▸ **Document section**
-*-
US v. Gleave

Citation786 F. Supp. 258
Decision Date28 January 1992
Docket NumberNo. CR-90-33S.,CR-90-33S.
PartiesUNITED STATES of America v. Ted W. GLEAVE and David R. Knoll, Defendants.
CourtUnited States District Courts. 2nd Circuit. United States District Court of Western District of New York

COPYRIGHT MATERIAL OMITTED

COPYRIGHT MATERIAL OMITTED

Dennis C. Vacco, U.S. Atty. by Denise O'Donnell, Asst. U.S. Atty., Buffalo, N.Y., for U.S.

Thomas P. Cleary, Joel L. Daniels, Buffalo, N.Y., for Gleave.

David R. Knoll, pro se.

Robert J. Riordan, Kenmore, N.Y., for Knoll.

DECISION AND ORDER

SKRETNY, District Judge.

INTRODUCTION

On February 22, 1990, the United States of America (hereinafter "the government") filed a forty-six count Indictment against the defendants Ted W. Gleave ("Gleave") and David R. Knoll ("Knoll") (collectively referred to as "the defendants"). The indictment charges the defendants with conspiracy (18 U.S.C. § 371); concealment of assets in bankruptcy (18 U.S.C. § 152); making false statements to a department of the United States (18 U.S.C. § 1001); money laundering (18 U.S.C. § 1956); and interstate transportation of monies obtained by fraud (18 U.S.C. § 2314).
-*-
▸ **Requirement**
Does each of these statements agree with the court decision in US v. Gleave? Answer yes or no for each, and quote the exact words of the decision that settle it.
(a) The indictment contained forty-six counts.
(b) The indictment was filed on January 28, 1992.
(c) Joel L. Daniels is listed as a lawyer for Gleave.

▸ **Supplied data**
-*-
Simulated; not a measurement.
{"formula": "NaCoNiAs2", "space_group": "I-4m2", "property": "magnetic ground state among collinear orders", "method": {"name": "r²SCAN", "program": "dft", "known_error": "On metals of V to Ni other than oxides and halides in our tests, it told rightly whether a magnet has a net moment or is an antiferromagnet in 82 of 96, made strong magnets' net moments 14% too large on average, and gave moments to 13 of 22 that have no magnetic order. Its competing phases and elements may have used any of our builds. Put on one zero, their energies agreed within 0.13 meV per atom in nine of ten, but about one magnetic run in fifty ended in another state."}, "notes": ["The moments are spins alone, and a site's is that within a sphere whose radius is about 0.4 of its atom's shortest bond.", "r²SCAN puts the magnetic metals Cr, Fe and Co too low in energy beside many of their compounds, so one that has been made can seem unstable, most of all where that element is among its competing phases.", "Plain r²SCAN's moments in the antiferromagnetic metals that we tested were about right where the measured ones are large, but 1 to 2 μB too high where those are about 2 μB or less. Plain r²SCAN also gives moments, small or large, to many metals that have no magnetic order."], "caution": "Some of these results are doubtful; see the notes after them.", "structure": {"cell": {"a": 3.948, "c": 10.383}, "sites": [["Na", "2a", 0, 0, 0], ["Co", "2c", 0, 0.5, 0.25], ["Ni", "2d", 0, 0.5, 0.75], ["As", "4e", 0, 0, 0.3688]], "relaxed_in": "r²SCAN", "starting_structure": "a calculated one from the Alexandria database"}, "values": {"magnetic_order": "antiferromagnetic", "kind_of_order_is_decided_in_this_method": false, "net_moment_μB_per_formula_unit": 0.0, "site_moments_μB": {"Co": [1.38, -1.38]}, "list_of_orders": [{"order": "the ground state's order (spins opposed in all of the Co–Co pairs at 3.94 Å and half at 5.88 Å)", "energy_meV_per_magnetic_atom": -2.9}, {"order": "parallel spins", "energy_meV_per_magnetic_atom": 0}, {"order": "spins opposed in none of the Co–Co pairs at 3.94 Å and all at 5.88 Å", "energy_meV_per_magnetic_atom": 11.7}, {"order": "spins opposed in half of the Co–Co pairs at 3.94 Å and 1/4 at 5.88 Å", "energy_meV_per_magnetic_atom": 32}]}, "ground_state": {"method": "r²SCAN", "program": "dft", "energy_above_hull_meV_per_atom": 2}, "notes_on_the_results": {"notes": ["By their coarse meshes of k-points, the list's energies can be several meV off.", "The magnetic order is undecided, since the lowest states are too close to rank with confidence. One of them has a net moment of 1.5 μB per formula unit, and the values are for another. Spins are opposed in all of the Co–Co pairs at 3.95 Å and in none at 5.58 Å. The spins form alternating (110) layers, 2.8 Å apart.", "This is the lowest state found from six collinear starts. The list's distances and energies, per Co, are from rougher runs with fewer k-points, on the structure relaxed from parallel spins. With the two compared states relaxed and with the full k-points, this state lies 2.6 meV per Co below parallel spins. The list leaves out further states, from +73 up."]}}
-*-
▸ **Response for this exercise**
(a) Yes: "filed a forty-six count Indictment"
(b) No: "On February 22, 1990, the United States of America (hereinafter "the government") filed a forty-six count Indictment"
(c) Yes: "Thomas P. Cleary, Joel L. Daniels, Buffalo, N.Y., for Gleave."